Ever remember the daily pilgrimage to the video rental store for the latest release on VHS? It wasn't that long ago that we made that weekly or even daily trip to the video tape rental chain to get our fix for the latest new release on video tape (on VHS, of course). Or, if you remember the 80s, the Betamax. Although the Betamax reportedly had better quality in most ways, the VHS format won the day and became the de-facto video tape standard for business and even commercial use from the first time I can remember (in the late 1970s) until about 2002 or so, give or take.

Now we rent everything on DVD, from your Netflix queue that's managed online to the $1 Redbox rentals at your local McDonalds. Many of us may use video-on-demand from our cable or satellite provider to get those new movies on the flat-panel living room television. The VCR was not a video or audio champion like the DVD. In fact, in retrospect, the picture sucked and the audio couldn't even be encoded in 5.1 surround sound. Argh!

But, for the better part of three decades, the VCR was a best-seller and staple in every American household until being completely decimated by the DVD, and now the Digital Video Recorder (DVR).

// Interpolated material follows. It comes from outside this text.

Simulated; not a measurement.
{"material": "amorphous Hf₇₃Al₂₇ oxynitride with 17% N", "nominal_atomic_percent": {"Al": 9.93, "Hf": 26.85, "N": 10.75, "O": 52.47}, "how_its_cells_were_made": "The learned potential PET-MAD-S 1.6 cooled 6 melts of about 100 atoms (starting temperature 4200 to 4500 K) at 92 to 99 K/ps, with its pressure corrected to DFT's, to 45% of their starting temperature, and then to 300 K in a few ps. VASP, in r²SCAN+rVV10 without spin, then relaxed each glass's atoms and volume at 0 K. Springs kept the hot anions from pairing. So fast a quench leaves more disorder than a real glass has, and the composition may really crystallise or unmix.", "cell": "Number 3 of 6. One cell's values scatter about the glass's.", "atoms_in_the_cell": {"Al": 11, "Hf": 27, "N": 11, "O": 54}, "structure": {"method": "A learned potential's quench, last relaxed in r²SCAN+rVV10 by our DFT code.", "cubic_cell_side_angstrom": 10.651, "positions_angstrom": {"Al": [[9.68, 0.78, 6.98], [6.75, 8.54, 0.01], [4.32, 6.09, 4.42], [7.3, 0.93, 0.74], [8.29, 2.89, 4.66], [2.83, 0.58, 3.46], [6.56, 8.39, 5.53], [1.53, 6.27, 0.7], [6.77, 1.91, 8.71], [9.32, 7.98, 7.22], [2.74, 4.85, 6.62]], "Hf": [[9.61, 2.4, 9.53], [5.58, 0.74, 5.43], [6.49, 4.42, 10.32], [4.33, 1.33, 0.5], [1.37, 5.8, 4.12], [9.48, 4.48, 2.28], [1.83, 3.09, 1.4], [0.4, 2.48, 4.86], [7.78, 9.53, 2.93], [4.26, 6.04, 1.3], [10.17, 0.85, 2.04], [4.87, 10.04, 8.47], [10.14, 9.62, 9.87], [1.9, 1.35, 7.91], [3.33, 4.17, 9.29], [5.35, 3.12, 3.14], [10.64, 4.79, 7.39], [1.86, 7.58, 8.48], [6.97, 6.31, 2.46], [9.05, 6.45, 9.97], [3.51, 8.53, 6.09], [5.72, 3.71, 6.51], [8.34, 5.83, 5.23], [10.46, 7.98, 2.51], [0.66, 9.67, 5.25], [5.66, 6.73, 7.97], [2.32, 9.23, 0.66]], "N": [[0.31, 9.69, 1.16], [2.52, 4.79, 0.49], [6.54, 2.45, 4.91], [1.21, 1.44, 3.19], [0.9, 0.95, 6.16], [7.74, 4.64, 3.56], [5.6, 4.63, 1.67], [3.86, 7.97, 7.98], [1.3, 4.29, 5.56], [10.3, 7.61, 8.76], [1.8, 5.48, 8.15]], "O": [[9.89, 6.52, 6.36], [9.94, 6.05, 3.51], [6.72, 9.83, 1.21], [5.16, 7.26, 5.64], [10.45, 6.27, 0.86], [8.45, 7.82, 2.01], [6.05, 8.53, 9.06], [3.28, 0.0, 7.36], [8.21, 0.77, 2.4], [3.03, 3.01, 7.51], [1.75, 7.54, 1.96], [6.81, 5.33, 6.41], [5.95, 1.71, 1.7], [2.41, 2.13, 10.22], [0.32, 2.89, 8.03], [8.39, 1.5, 8.07], [4.77, 5.59, 9.77], [3.11, 5.62, 3.09], [3.61, 2.58, 2.07], [6.56, 3.63, 8.34], [6.12, 0.65, 9.82], [9.53, 2.73, 3.33], [9.52, 4.58, 9.14], [9.27, 4.02, 5.76], [7.5, 7.5, 4.25], [8.11, 5.21, 0.88], [1.5, 9.41, 9.48], [2.87, 6.46, 5.5], [0.87, 4.34, 2.7], [5.41, 9.55, 6.46], [4.85, 3.01, 10.08], [3.28, 10.58, 1.88], [6.65, 9.92, 4.49], [4.18, 1.42, 4.26], [4.38, 5.07, 7.36], [7.65, 2.62, 10.39], [8.44, 8.46, 10.2], [2.65, 9.83, 4.59], [5.16, 6.92, 3.09], [0.74, 7.85, 4.29], [7.56, 7.79, 6.88], [9.2, 1.52, 5.43], [4.69, 4.38, 4.76], [5.65, 1.42, 7.34], [3.81, 10.23, 10.16], [9.64, 9.63, 6.61], [9.04, 0.58, 0.05], [7.21, 6.08, 9.21], [10.62, 0.62, 8.69], [5.98, 7.2, 0.81], [1.52, 8.56, 6.69], [9.79, 9.73, 3.54], [2.65, 7.34, 10.42], [10.46, 2.67, 0.82]]}}, "density": {"method": "The volume that VASP's r²SCAN+rVV10 gave after the learned potential's quench.", "known_error": "It was 4% from the measured density (root mean square) in 45 oxide glasses and dense films.", "g_per_cm3": 8.43}, "thermal_conductivity": {"method": "Calculated by the harmonic theory of Allen and Feldman, in r²SCAN+rVV10 without spin, by our plane-wave PAW DFT code. That relaxed the cell's atoms again at its volume, to 0.003 eV/Å, and found its force constants by perturbation theory, at 500 eV and Γ. They were interpolated to 4×4×4 wavevectors, with the long-ranged forces of the Born charges. A mode's diffusivity sums its couplings to the others by the heat flux, and we gave that sum's delta function a Gaussian's standard deviation of 1.2 meV, which is four spacings of the lower half of the modes. The modes have Bose–Einstein statistics, and the structure is frozen at every temperature. Anharmonicity, the long free paths of sound waves, any electrons' heat and a film's interfaces are left out.", "known_error": "It usually reads low, and it failed its check on films. For about 55 bulk oxide glasses at room temperature, it gave a median 0.8 of the measured value, and 0.65 to 1.1 for eight in ten. About a quarter of those were measured as diffusivities, which we multiplied by our own heat capacities. For 19 oxide and nitride films the median was 0.8 too, but that range was 0.5 to 1.6, and it predicted the changes between one laboratory's films no better than assuming none. In–Zn and In–Ga–Zn oxides read 0.45 to 0.75, and no oxide of Hf or Zr could be checked. Other temperatures are nearly unchecked, and the cold values can be much lower still, as Si₃N₄'s was at 100 K.", "at_300_k_w_per_m_k": 0.835, "along_x_y_and_z_at_300_k_w_per_m_k": [0.839, 0.807, 0.86], "by_temperature_w_per_m_k": {"100 K": 0.372, "150 K": 0.533, "200 K": 0.663, "250 K": 0.762, "300 K": 0.835, "400 K": 0.929, "500 K": 0.983, "600 K": 1.02}}, "dielectric_response": {"method": "Perturbation theory in r²SCAN+rVV10 by our DFT code, on a shifted 2×2×2 mesh, with the ions' part from the harmonic modes at Γ. One soft mode can dominate that part in a cell.", "known_error": "These weren't themselves checked against measurements. In 356 oxide cells both constants were a median 2% above those of a method in VASP, whose static constant erred by about 25% against measured oxides. That one was 1.6 to 1.8 times too high for five of nine films with much La or Zr, and only 0.4 to 0.6 of the four highest measured constants, those of Nb₂O₅, SrTa₂O₆, LaLuO₃ and a bismuth borate.", "electronic_dielectric_constant": 4.53, "static_dielectric_constant": 19.3, "mean_born_charges_e": {"Al": 2.97, "Hf": 4.82, "N": -2.99, "O": -2.4}}, "run_times": ["r²SCAN+rVV10 relaxation, perturbation theory with a field and Allen–Feldman sums in our DFT code (103 atoms): 867 s on 16 vCPUs (AMD EPYC)."]}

The DVD supplied the playback with awesome video and audio quality, and the DVR is the recorder that grabs all your favorite shows and movies for you to watch at any time. No tapes, huge data storage amounts and very little effort to record and watch to your heart's content.

The only reason I still have that $30 eBay-purchased VCR I bought a few years ago was to take older movies from camcorders and other VHS sources to DVD so they could be preserved forever. In fact, the only remnants of the VHS age I can find at a local Wal-Mart or Radio Shack is blank tapes these days. Pre-recorded VHS tapes are largely gone and VHS decks are nowhere to be found. Unless you want to buy one of those dual-deck VCR/DVD players meant mostly for dubbing old tapes onto DVD, your luck finding a new VCR is pretty much toast. It was good while it lasted, ole' videotape. May I never hear the abbreviations SP and EP again. Peace.